*What you are asked to do*
According to the Day 1 meeting notes, which company is expected to contribute Sputnik?
[Source document Boundary: Start]
Day 1 meeting notes

Waldemar Horwat
Wed Jul 28 17:06:21 PDT 2010
https://mail.mozilla.org/pipermail/es-discuss/2010-July/011607.html
ECMA needs permanent documentation of proposals to satisfy WTO
requirements.  Proposal is to have ECMA staff take snapshots of the
wiki once the relevant wiki proposal urls are posted.

Microsoft executed an ECMA software license for the test project.

Google is expected to contribute Sputnik.

Two active projects for contributions:  Test262, Harmony.  Use
separate software contribution pro.

Brendan will look into relicensing the ES3/4 grammar and semantic
engine and validator as BSD so it can be part of the Harmony
contribution.

John:  Easiest for TC39 members to just license contributions with BSD
licenses from the start.  Cuts out a lot of the legalese for
collaborative development, needing only one contributor agreement form
from each company for each project.

No response from Philippe to John.

No enthusiasm within the group for traveling to France for a TC39
meeting later this year.

Currently WebIDL has no editor.  There's a vacuum there.

Four different organizations are standardizing ECMAScript binary arrays:
* TC39
* WebGL typed arrays are happening now.  It's too late to affect them.
* HTML5 binary arrays are in an earlier stage.
* There's also NodeJS.
It's awkward to coordinate all of this.

Rex Jaeschke's SC22 liaison document is somewhat out of date -- it
claims that the 3rd edition of ECMA-262 is the current one.

TC39's ES5 comments shall be submitted to JTC1 secretariat.  This
includes some Technical Corrections.  It would be nice if there were
no need for a Ballot Resolution Meeting.  All this falls under the old
ISO procedure because we filed the paperwork before July 1.

If/when ISO approves ES5, we'll backport the changes to the ECMA ES5
document and submit it to the GA as Edition 5.1.  Don't want to name
it "Edition 6" for small errata like these.

Allen:  Should we include the new ECMA BSD software license in ES5.1?
Mark, Waldemar: Yes.  Istvan:  Wants to harmonize with ISO first.


Changes to module proposal from last meeting:
Nested modules have access to the complete lexical environment (not
just the module bindings) of their parent modules.

The external modules slideshow is new, not yet reflected on the wiki.

module MyLib {
  function log(x) {...}
  module Util {
    module Even = load "even.js";
    module Odd = load "odd.js";
  }
}
This is like compile-time textual inclusion except that even.js and
odd.js don't have access to the bindings MyLib, log, and Util.
However, odd.js has access to the binding of Even and even.js has
access to the binding of Odd.

    module Even = load "even.js";
    module Odd = load "odd.js";
    module Imaginary = load "even.js";
This creates two entirely separate copies of even.js.

Load is like textual inclusion, not like an import:
even.js:
module Odd = load "odd.js"

odd.js:
module Even = load "even.js";
This blows up due to infinite inclusion.

Free variables inside odd.js and even.js are assumed to be module
references.  This stirred up controversy.

even.js:
module A = load "foo.js"

foo.js:
import Odd.*  // Doesn't resolve Odd

To fix it:
even.js:
module Odd = Odd;
module A = load "foo.js"

foo.js:
import Odd.*  // Doesn't resolve Odd

except that "module Odd = Odd" doesn't work because modules are
letrec-bound.  Proposed fix: introduce a special syntax for
reexporting a module:
module Odd;

Now, what if instead of "module Odd = Odd", one wanted to express
something with the effect of "module Odd = Odd.SubOdd"?
[Source document Boundary: End]
[Source material Boundary: Start]
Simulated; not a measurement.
{"formula": "Y2S3", "space_group": "P2_1/m", "property": "the gap and the moments in HISS, a hybrid with two range separations", "method": {"name": "a middle-range hybrid, starting from the crystal as relaxed in r²SCAN", "program": "dft", "run_in": "HISS", "in_general": "HISS has exact exchange only at middle range (Lucero et al., 2012). Spin–orbit coupling and zero-point motion are left out. Allowing for those, in our tests it usually beat HSE06 in main-group semiconductors above 1.5 eV (tetrahedral ones mostly within 0.3), copper and silver halides, and wide-gap ionic crystals, though there it stays too narrow. Narrower gaps were too wide, and transition-metal oxides' by up to 3 eV. The DFT code gives the levels and the moments, and our own scripts find the band edges among them.", "caveats": ["The authors of HISS fitted its three parameters partly to the band gaps of a small set of solids, and this crystal may have been among them."]}, "notes": ["The DFT code calculated the crystal as relaxed in r²SCAN, with no atom moved, in HISS, which has exact exchange only at middle range, on PBE: at most 36%, where two electrons are 0.8 Å apart, and none where they meet or are far apart."], "values": {"band_gap_by_HISS_in_eV": 2.81, "excess_of_the_least_direct_gap_over_the_band_gap_by_HISS_in_eV": 0}, "structure": {"cell": {"a": 10.201, "b": 4.033, "c": 17.646, "beta": 98.63}, "sites": [["Y", "2e", 0.013, 0.25, 0.101], ["Y", "2e", 0.3112, 0.25, 0.4798], ["Y", "2e", 0.3126, 0.25, 0.7796], ["Y", "2e", 0.3757, 0.25, 0.0699], ["Y", "2e", 0.6702, 0.25, 0.7185], ["Y", "2e", 0.9513, 0.25, 0.3852], ["S", "2e", 0.1323, 0.25, 0.9687], ["S", "2e", 0.1816, 0.25, 0.3184], ["S", "2e", 0.2306, 0.25, 0.6273], ["S", "2e", 0.4484, 0.25, 0.9248], ["S", "2e", 0.4928, 0.25, 0.2319], ["S", "2e", 0.5491, 0.25, 0.5757], ["S", "2e", 0.7897, 0.25, 0.8687], ["S", "2e", 0.8619, 0.25, 0.2177], ["S", "2e", 0.8844, 0.25, 0.5327]], "relaxed_in": "r²SCAN", "starting_structure": "a measured one from the Crystallography Open Database"}, "notes_on_the_results": {"notes": ["Band gap (HISS): 2.81 eV, direct, at Γ. r²SCAN's own gap is 1.87 eV, and direct."]}, "run_times": {"this_calculation": ["HISS single point with band energies (30 atoms, 18 k-points, bands at 3 k-points): 5.8 min on 32 vCPUs (AMD EPYC)."]}}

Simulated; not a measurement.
{"formula": "Ba2PbF8", "space_group": "Cm", "property": "band gap", "method": {"name": "HSE06, without phonons or spin–orbit coupling, but for the values that name the coupling", "program": "dft"}, "notes": ["The change that spin–orbit coupling makes to the gap is from HSE06 made self-consistent with it.", "Coordinates of k are in the reciprocal axes of the conventional cell."], "caution": "The crystal's structure or ground state is in some doubt; see the notes after the results.", "values": {"band_gap_eV": 4.37, "gap_type": "indirect, but nearly direct", "valence_top_at": "zone-boundary point k = (0, 0, 0.5)", "conduction_bottom_at": "Γ", "least_direct_gap_eV": 4.39, "least_direct_gap_at": "Γ", "band_gap_with_spin_orbit_eV": 4.4, "gap_type_with_spin_orbit": "direct, or nearly so", "least_direct_gap_with_spin_orbit_eV": 4.4}, "structure": {"cell": {"a": 6.646, "b": 14.85, "c": 4.312, "beta": 126.15}, "sites": [["Ba", "4b", 0, 0.1702, 0], ["Pb", "2a", 0.4937, 0, 0.068], ["F", "2a", 0.1832, 0, 0.0963], ["F", "2a", 0.6331, 0, 0.6845], ["F", "4b", 0.0037, 0.2736, 0.495], ["F", "4b", 0.2741, 0.4034, 0.305], ["F", "4b", 0.2908, 0.1128, 0.7519]], "relaxed_in": "r²SCAN", "starting_structure": "a calculated one from the Alexandria database"}, "ground_state": {"method": "r²SCAN", "program": "dft", "energy_above_hull_meV_per_atom": 45, "band_gap_eV": 3.05, "band_gap_with_spin_orbit_eV": 3.08, "magnetic_order": "none"}, "notes_on_the_results": {"notes": ["The remaining notes are on the crystal's structure and ground state.", "The crystal lies 45 meV per atom above another structure of this formula, one built by analogy with a form of Ba₂ZrF₈, in space group Pnma."], "on_the_method": {"known_error": "In our tests on ten ionic halides to which it gave 4 to 6 eV, HSE06 was 1.1 to 2.6 eV narrower than the measured band gap."}}, "run_times": {"this_property": ["HSE06 single point with band energies (11 atoms, 45 k-points, bands at 6 k-points): 16 s on 16 vCPUs (AMD EPYC).", "HSE06 single point (11 atoms, 24 k-points): 25 s on 16 vCPUs (Intel Xeon).", "HSE06+SOC single point (11 atoms, 24 k-points): 84 s on 16 vCPUs (Intel Xeon).", "Together these used 33 vCPU-minutes."]}}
[Source material Boundary: End]
*Final answer*
Google